The information needed to generate the proper input files can be divided into three types: information about individual actors, information about the actors’ initial relationships with one another, and information about the kinds of events that can occur in the simulation. Within bayesactR, this information is structured in a way that parallels that often used in social network analysis and agent based modeling. Information specific to individual actors is stored in a data frame structured like a nodelist. Information about relationships between actors is stored in a data frame structured like an edgelist. Finally, information about events is stored in a sequentially ordered data frame, and this is information is conceptually similar to algorithms that define action in agent-based models.
Actor nodelist
The actor nodelist contains information that is specific to each actor in a simulation. Specifically, we need to know which sentiment dictionaries and equations represent each actor’s understanding of the world, and (optionally) we can define parameter values that control how they manage uncertainty. bayesactR pairs with actdata to make specifying dictionaries and equations easy.

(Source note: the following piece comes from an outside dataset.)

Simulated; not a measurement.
{"formula": "Ca5Au4Zn", "space_group": "P4/mmm", "property": "Bader charges", "method": {"name": "r²SCAN, with Bader's analysis of the density", "program": "our DFT code", "known_error": "In our tests on over 100 crystals, our DFT code's and VASP's mean charges of an element differed by 0.01 e in the median, and by about 0.3 e at most, in perchlorates, where our DFT code's match a calculation with all the electrons."}, "notes": ["Sites are numbered by element in the order of the structure's list, and are given only where an element's atoms differ by 0.05 e or more.", "A Bader charge is not an oxidation state: in a salt it's usually smaller, and in an alloy it also counts how the atoms share the space.", "Our own script averages the atoms' charges, and gives any maximum of the density on a bond between two like atoms of a non-metal or metalloid to those atoms.", "Electrons between the atoms, as in an electride, count as an atom's unless the density has a maximum there.", "The values leave out spin–orbit coupling."], "values": {"mean_charges_e": {"Ca": 1.37, "Au": -1.42, "Zn": -1.16}, "charges_of_unlike_sites_e": {"Au1": -1.38, "Au2": -1.46}, "mean_basin_volumes_Å3": {"Ca": 14.1, "Au": 33.5, "Zn": 31.7}}, "structure": {"cell": {"a": 3.622, "c": 18.001}, "sites": [["Ca", "1a", 0, 0, 0], ["Ca", "2g", 0, 0, 0.1988], ["Ca", "2g", 0, 0, 0.3968], ["Au", "2h", 0.5, 0.5, 0.0992], ["Au", "2h", 0.5, 0.5, 0.2992], ["Zn", "1d", 0.5, 0.5, 0.5]], "relaxed_in": "r²SCAN", "starting_structure": "a calculated one from the Alexandria database"}, "ground_state": {"method": "r²SCAN", "program": "our DFT code", "energy_above_hull_meV_per_atom": 53, "magnetic_order": "none"}, "run_times": {"this_property": ["Our DFT code, r²SCAN single point with Bader charges (10 atoms, 392 k-points): 24 s on 4 vCPUs (AMD EPYC)."]}}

The recommended way to create the nodelist is to generate it using a
pair of provided functions blank_nodelist()
and
add_actor()
.
Dictionaries
Each actor needs four dictionaries representing (a) meanings of identities they assign to themselves, (b) meanings they assign to behaviors, (c) meanings of identities they assign to their interaction partners, and (4) meanings assigned to modifiers and emotions. These dictionaries can be provided in one of three ways (mixing and matching is allowed):
-
Using actdata data set keys. If you are working
with publicly available ACT sentiment dictionaries and equation sets,
you can specify dictionaries using keywords from the actdata package. This
package is a repository for standardized version of many publicly
available ACT sentiment dictionaries and equation data sets, and it and
bayesactR were developed to complement each other. If using dictionaries
and/or equations from
actdata
, just provide the applicable keyword as thedict
argument. If you wish to use different dictionaries for the four components, provide four dictionary keys in a list (eg, c(“uga2015”, “nc1978”, “uga2015”, “uga2015”)). To see information about available data sets and group subsets, see the actdata help pages on dictionaries or callactdata::dict_info()
. -
Using data frame objects. Dictionaries can be
provided as data frame objects. This is particularly useful when you
wish to use a subset of terms from a public dictionary–for example,
perhaps you only want your agents to be able to take a limited set of
behaviors, or identities from just one institution, rather than having
access to the whole list. The
actdata::epa_subset()
function withinactdata
makes creating subsets from public data straightforward. You can also provide your own data as a properly formatted data frame–seeactdata::format_for_bayesact()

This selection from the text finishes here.